Elementary processes

In a nuclear reactor neutrons are produced, slowed down and captured. Furthermore, energy is produced by the fission process, and, to a lesser extent, by radioactive decay. The most important nuclear quantities of a nucleus present in a reactor are, therefore:

• The fission cross section $\sigma_{F}$.

• The capture cross section $\sigma_{c}$

• The number of neutrons $\eta$ emitted following the capture of a neutron by a fissile nucleus. This quantity is basic for the possibility of establishing a chain reaction. It can be decomposed in two factors:
  • The probability that a capture leads to fission: ${\frac{\sigma_{F} }{\sigma_{F}+\ \sigma_{c}}}\ =\ {\frac{1}{1\ +\ \alpha}}$ where $\alpha ={\frac{\sigma_{c}}{\sigma_{F}}}.$

  • The mean number of neutrons $\nu$ emitted per fission.

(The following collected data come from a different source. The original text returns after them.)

Compound	Symmetry	Method	Bulk modulus [GPa]	lab value
MgO3Si	C2/m, monoclinic	rigid-ion Morse (force field)	145	MgO3Si (perovskite, Pnma): bulk modulus 258 GPa (powder, static compression XRD)
As6In7Sb	I-4m2, tetragonal	PBEsol	53	-
ordered NbAs0.5P0.5	Pmm2, orthorhombic	PET-OMAD-S (machine-learned potential)	166	-
SnSiC2	I-42d	PET-OMat-S (machine-learned potential)	161	-
GeSe6Sn2	C2/m, monoclinic	PET-OMat-S+D3(BJ) (machine-learned potential)	31	-
CrTaO4	Cmmm	PET-OMat-S (machine-learned potential)	204	CrTaO4 (alloy, P42/mnm): bulk modulus 181 GPa
Al3As4GaIn4Sb4	R3m, rhombohedral	PET-MAD-S 1.6 (machine-learned potential)	52	-
TiNbGe2	Cmmm	PBEsol	146	-
Cd6S4SeTe	Cm, monoclinic	PET-MAD-S 1.6 (machine-learned potential)	63	-
BeCdTe3Zn	Cc, monoclinic	PBEsol	50	-
SSeTe10Zn12	P1, triclinic	MACE-MPA-0 (machine-learned potential)	47	-
CdHg5S4Se4Zn2	Amm2, orthorhombic	PET-OMAD-S (machine-learned potential)	57	-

  Thus, $\eta\ =\ {\frac{\nu}{1\ +\ \alpha}}.$

• The scattering cross sections, either elastic $\sigma_{s}$ or inelastic $\sigma_{in}$which control the propagation of neutrons, in the medium.

• The atomic mass of the nucleus A which controls the amount of slowing down of the neutron following an elastic scattering. After scattering at an angle $\theta$ in the center of mass, the final laboratory energy of the neutron of initial energy E₀, is given by $E_{f}=\frac{E_{0}}{2}\left( 1+\left( \frac{A-1}{A+1}\right) ^{2}+\left( 1-\left( \frac{A-1} {A+1}\right) ^{2}\right) \cos(\theta)\right)$. If the scattering in the center of mass is isotropic it follows that all final energies between E₀ and $E_{0}\left( \left( \frac{A-1}{A+1}\right) ^{2}\right)$ are equiprobable. Since, in this latter case, the neutron energy loss is proportional to its initial energy, it is convenient to measure energies in terms of lethargy $u=\ln\frac{E_{0}}{E}$ where E₀ is some arbitrary initial energy (usually the average energy of fission neutrons), and E the actual neutron energy. We define
  

  $$\varpi=\left( \frac{A-1}{A+1}\right) ^{2}$$ (4.1)

  
  
  It is convenient to define the average lethargy gain per collision
  

  $$\xi=\int_{E_{0}}^{\varpi E_{0}}\ln\frac{E_{0}}{E}\frac{dE}{E_{0}(1-\varpi )}=1+\frac{\varpi}{1-\varpi}\ln\varpi$$ (4.2)

  
  
  which, expressed as function of the mass A yields
  

  $$\xi=1+\left( \frac{A-1}{1}\right) ^{2}\frac{1}{2A}\ln\frac{A-1}{A+1}$$ (4.3)

  
  
  For large A, $\xi\simeq\frac{2}{A+\frac{2}{3}}$.